Poor Eddie Willers
I picked up a copy of Atlas Shrugged at a book swap for 25 cents. The paperback was old enough that the price on the cover said 95 cents. I thought I had heard of the title before and there was a faint Spideysense tingling that it was important. I started to read it an knew immediately that it was something I would remember forever.
My dad is what you would call a voracious reader. He is reading the library in Parry Sound (insert your own, “all two books?” joke here). When he spotted my copy of Atlas Shrugged on my nightstand on a recent visit he said, “you reading that? Let me know how it was because I couldn’t get through it.” That basically steeled (no pun intended) my resolve to finish the tome when I was struggling with a particularly wordy chapter.
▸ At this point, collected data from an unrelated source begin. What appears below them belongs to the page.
O 9.845 12.257 16.713
O 7.9 14.389 16.694
O 5.86 0.457 16.769
O 0.925 6.015 16.755
O 12.52 11.566 16.763
O 14.463 0.212 17.493
O 11.464 3.634 17.524
O 9.585 5.775 17.515
O 6.519 9.213 17.493
O 4.624 11.346 17.509
O 1.576 14.79 17.512
Ba 15.505 4.279 17.595
Ba 7.236 4.421 17.64
Ba 9.943 1.47 17.671
Sb 13.126 7.102 17.723
Sb 8.134 12.711 17.688
Sb 1.581 1.492 17.758
Ba 2.479 9.782 17.806
Ba 16.31 12.733 17.775
O 5.091 2.857 17.936
O 16.668 8.429 17.931
Ba 10.748 9.925 17.851
O 14.788 10.57 17.921
O 9.845 16.123 17.933
O 3.195 4.99 17.952
O 11.79 13.992 17.952
Ba 13.574 4.419 7.944
Ba 2.092 7.367 7.88
Ba 10.378 7.525 7.913
O 1.496 3.201 7.972
O 14.513 6.793 8.202
Sb 4.94 4.465 8.288
O 8.464 5.961 8.327
O 11.75 2.488 8.374
O 6.28 7.829 8.508
O 11.558 12.451 8.529
O 11.506 5.615 8.843
O 4.997 2.59 8.871
O 17.084 5.669 9.031
O 9.588 15.604 8.951
O 6.997 16.659 8.97
O 3.251 5.069 9.12
O 16.709 8.397 9.121
Ba 9.72 4.021 9.375
Sb 1.508 4.06 9.639
O 12.816 16.672 9.579
Sb 7.354 6.78 9.684
Sb 15.649 6.9 9.739
O 3.224 8.444 9.703
Ba 5.293 9.908 9.668
O 5.973 5.236 9.753
Sb 8.009 15.164 9.781
Sb 4.099 1.182 9.853
Sb 12.286 1.421 9.856
O 13.9 2.572 9.896
O 8.856 8.166 9.872
Sb 13.322 9.512 9.863
Sb 10.414 12.326 9.933
O 11.505 8.715 10.248
O 9.533 10.68 10.173
O 6.381 14.133 10.16
O 14.59 5.206 10.324
O 4.628 16.299 10.333
O 2.637 2.34 10.352
O 16.491 3.095 10.37
O 8.888 13.381 10.407
O 14.249 8.049 10.721
Ba 0.572 0.65 11.013
Ba 8.977 0.686 11.033
O 13.226 0.138 11.11
O 8.299 5.671 11.08
O 6.323 7.823 11.143
Ba 1.454 9.518 11.064
O 3.431 11.238 11.144
O 1.422 13.392 11.142
Ba 13.451 14.616 11.055
O 11.163 2.336 11.168
Ba 12.331 6.236 11.17
Ba 4.024 6.549 11.225
Sb 14.849 3.548 11.349
Sb 9.801 9.068 11.308
O 13.451 10.64 11.442
O 4.96 1.423 11.548
O 1.865 4.845 11.496
O 16.599 7.019 11.504
O 11.465 12.598 11.546
Sb 4.989 14.668 11.464
O 8.391 15.95 11.535
O 4.073 13.935 18.607
O 16.437 1.958 18.714
O 11.462 7.494 18.688
O 8.737 8.214 18.745
O 8.432 10.937 18.698
O 13.774 2.612 18.79
O 13.389 5.413 18.796
O 6.585 13.188 18.802
O 3.618 16.562 18.808
O 8.096 2.38 19.056
O 9.276 13.48 19.096
O 2.595 2.418 19.196
O 14.035 8.089 19.182
Sb 7.265 9.466 19.225
Sb 4.978 12.243 19.223
Sb 10.624 14.893 19.212
Sb 2.5 15.044 19.208
Sb 14.776 0.907 19.276
Sb 12.282 3.83 19.286
Sb 3.978 3.866 19.299
Sb 15.619 9.316 19.262
O 5.428 5.285 19.404
Sb 9.871 6.572 19.414
Ba 6.262 0.55 19.489
O 16.822 10.732 19.541
O 12.269 16.099 19.492
Ba 1.579 6.594 19.613
O 11.214 2.241 19.864
O 10.756 4.858 19.944
O 8.125 5.592 19.864
O 17.589 16.156 19.929
O 13.15 0.034 20.037
O 16.339 5.022 20.01
O 5.971 10.675 20.007
O 6.362 8.016 20.169
O 3.473 11.68 20.179
O 1.951 13.654 20.343
O 5.063 2.665 20.701
O 2.974 4.647 20.715
O 16.187 8.198 20.711
O 9.731 15.638 20.672
Sb 11.474 0.55 20.831
Sb 6.493 6.165 20.809
O 6.337 3.033 20.944
O 15.168 1.749 21.049
O 13.029 4.023 21.126
O 9.956 7.297 21.139
Ba 0.908 3.123 21.18
Ba 9.034 3.16 21.241
Ba 14.542 6.311 21.209
O 10.022 0.808 21.951
Sb 13.919 2.664 22.147
O 12.55 1.414 22.449
O 15.051 3.703 23.155

A (112) slab (24 Ba, 114 O and 36 Sb atoms), relaxed in r2SCAN with the first 82 atoms held:
174
Lattice="10.6228 0 0 0 16.5381 0 0 0 31.2532" pbc="T T F"
O 1.328 6.932 12.166
O 3.984 15.201 12.166
Sb 0.027 3.277 12.299
Sb 5.284 11.546 12.299
Ba 5.237 3.184 12.375
Ba 0.075 11.453 12.375
O 6.639 8.035 12.54
O 9.295 16.304 12.54
O 3.999 7.267 12.93
O 1.313 15.536 12.93
O 0.711 1.652 13.195
O 7.256 1.662 13.166
Sb 2.628 5.863 13.176
O 4.6 9.921 13.195
O 8.678 9.931 13.166
Sb 2.683 14.132 13.176
Ba 8.042 5.89 13.293
Ba 7.892 14.159 13.293
O 1.328 4.336 13.425
O 3.984 12.606 13.425
O 9.295 3.541 13.82
O 6.639 11.81 13.82
Sb 0 0 14.021
Sb 5.311 8.269 14.021
O 3.984 4.728 14.222
O 1.328 12.997 14.222
O 6.639 3.933 14.616
O 9.295 12.202 14.616
Ba 2.73 2.379 14.749
Ba 2.581 10.648 14.749
O 6.023 6.617 14.847
O 9.912 14.886 14.847
Sb 7.94 2.406 14.866
O 1.944 6.607 14.876
Sb 7.995 10.675 14.866
O 3.367 14.876 14.876
O 9.31 1.002 15.112
O 6.624 9.271 15.112
O 1.328 0.234 15.502
O 3.984 8.503 15.502
Sb 5.339 4.992 15.743
Ba 10.548 5.085 15.667
Sb 10.595 13.261 15.743
Ba 5.386 13.354 15.667
O 6.639 1.337 15.876
O 9.295 9.606 15.876
O 3.968 0.606 16.28
O 1.343 8.875 16.28
O 1.328 3.282 16.536
O 4.612 3.282 16.536
O 8.666 3.282 16.536
Sb 2.656 7.416 16.536
O 0.699 11.551 16.536
O 3.984 11.551 16.536
O 7.268 11.551 16.536
Sb 2.656 15.685 16.536
O 3.968 5.957 16.792
O 1.343 14.226 16.792
O 6.639 5.227 17.196
O 9.295 13.496 17.196
Sb 5.339 1.571 17.329
Sb 10.595 9.84 17.329
Ba 10.548 1.478 17.405
Ba 5.386 9.747 17.405
O 1.328 6.33 17.57
O 3.984 14.599 17.57
O 9.31 5.561 17.96
O 6.624 13.83 17.96
Sb 7.94 4.157 18.206
O 3.367 8.225 18.196
O 9.912 8.215 18.225
Sb 7.995 12.426 18.206
O 1.944 16.494 18.196
O 6.023 16.485 18.225
Ba 2.73 4.184 18.323
Ba 2.581 12.453 18.323
O 6.639 2.631 18.456
O 9.295 10.9 18.456
O 3.984 1.835 18.85
O 1.328 10.104 18.85
Sb 0 6.563 19.051
Sb 5.311 14.832 19.051
O 6.617 0.63 7.844
O 6.91 6.398 7.847
O 9.317 8.899 7.844
O 9.025 14.667 7.847
O 5.631 3.051 8.058
O 10.303 11.32 8.058
Sb 8.213 7.519 8.483
Sb 7.721 15.788 8.483
O 3.758 4.891 8.762
O 1.554 13.16 8.762
Sb 5.263 1.589 9.138
Sb 0.048 9.858 9.138
O 9.399 6.241 9.24
O 6.536 14.51 9.24
Ba 7.876 4.043 9.377
Ba 8.058 12.312 9.377
O 1.308 5.495 9.64
O 4.003 13.764 9.64
O 0.77 8.173 9.667
O 4.541 16.442 9.667
O 8.737 0.118 9.863
O 7.198 8.387 9.863
Sb 2.613 4.094 10.01
Sb 2.698 12.363 10.01
O 3.796 2.459 10.167
O 1.516 10.728 10.167
Ba 5.018 6.761 10.293
Ba 0.293 15.03 10.293
O 6.638 1.897 10.502
O 9.296 10.166 10.502
Sb 0.1 6.597 10.701
Sb 5.211 14.866 10.701
O 1.281 2.945 10.811
O 4.031 11.214 10.811
O 9.234 2.367 11.235
O 6.7 10.636 11.235
O 6.574 5.025 11.287
O 9.36 13.294 11.287
Sb 8 0.866 11.556
O 3.385 4.941 11.595
O 9.919 4.972 11.558
O 9.261 7.639 11.636
Sb 7.934 9.135 11.556
O 1.927 13.21 11.595
O 6.016 13.241 11.558
O 6.673 15.908 11.636
O 9.299 2.989 19.261
O 6.635 11.258 19.261
O 1.28 2.145 19.567
O 4.031 10.414 19.567
O 0.725 4.909 19.828
O 4.586 13.178 19.828
Sb 2.66 0.708 19.873
Sb 2.651 8.977 19.873
Ba 7.872 0.77 19.973
O 7.3 4.815 19.956
Ba 8.063 9.039 19.973
O 8.634 13.084 19.956
O 1.285 7.562 20.161
O 4.026 15.831 20.161
O 9.349 6.799 20.544
O 6.585 15.068 20.544
Sb 0.09 3.265 20.726
Sb 5.222 11.534 20.726
O 3.959 7.799 20.797
O 1.353 16.068 20.797
Ba 5.133 3.419 21.04
Ba 0.178 11.688 21.04
O 6.644 7.136 21.225
O 9.29 15.405 21.225
O 3.275 1.498 21.557
O 9.923 1.575 21.628
Sb 8.018 5.693 21.633
O 2.036 9.767 21.557
O 6.011 9.844 21.628
Sb 7.917 13.962 21.633
O 9.429 4.221 21.872
O 6.505 12.49 21.872
O 6.498 1.579 22.004
O 1.57 3.345 21.992
O 9.436 9.848 22.004
O 3.742 11.614 21.992
Sb 5.248 8.085 22.189
Sb 0.064 16.354 22.189
Ba 0.229 7.847 22.54
Ba 5.082 16.116 22.54
O 6.799 4.588 22.653
O 9.135 12.857 22.653
O 8.729 6.655 23.143
O 7.206 14.924 23.143
Ba 8.131 2.64 23.436
Ba 7.804 10.909 23.436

I’m proud to say that I have finished the book and can now provide an informed summary. But that would be irresponsible. Reading a summary of Atlas Shrugged won’t do the message justice. What I do want to share with you is how it has changed the way I feel and act almost daily. I don’t know if it would have the same effect on everyone or if I was in the perfect target audience but it truly did change my way of thinking.
I used to be the kind of guy who would say about a McDonald’s or Petro Canada law suit, “why don’t they just pay up? They can afford it.” Ayn Rand takes that kind of attitude and extends it to its logical, if upsetting, conclusion. She gives strength to unions and charities and basically brings a form of People’s State/dictatorship/Communism to the entire world. After reading the book I can safely say that I will never look at unions or taxing the rich the same way again.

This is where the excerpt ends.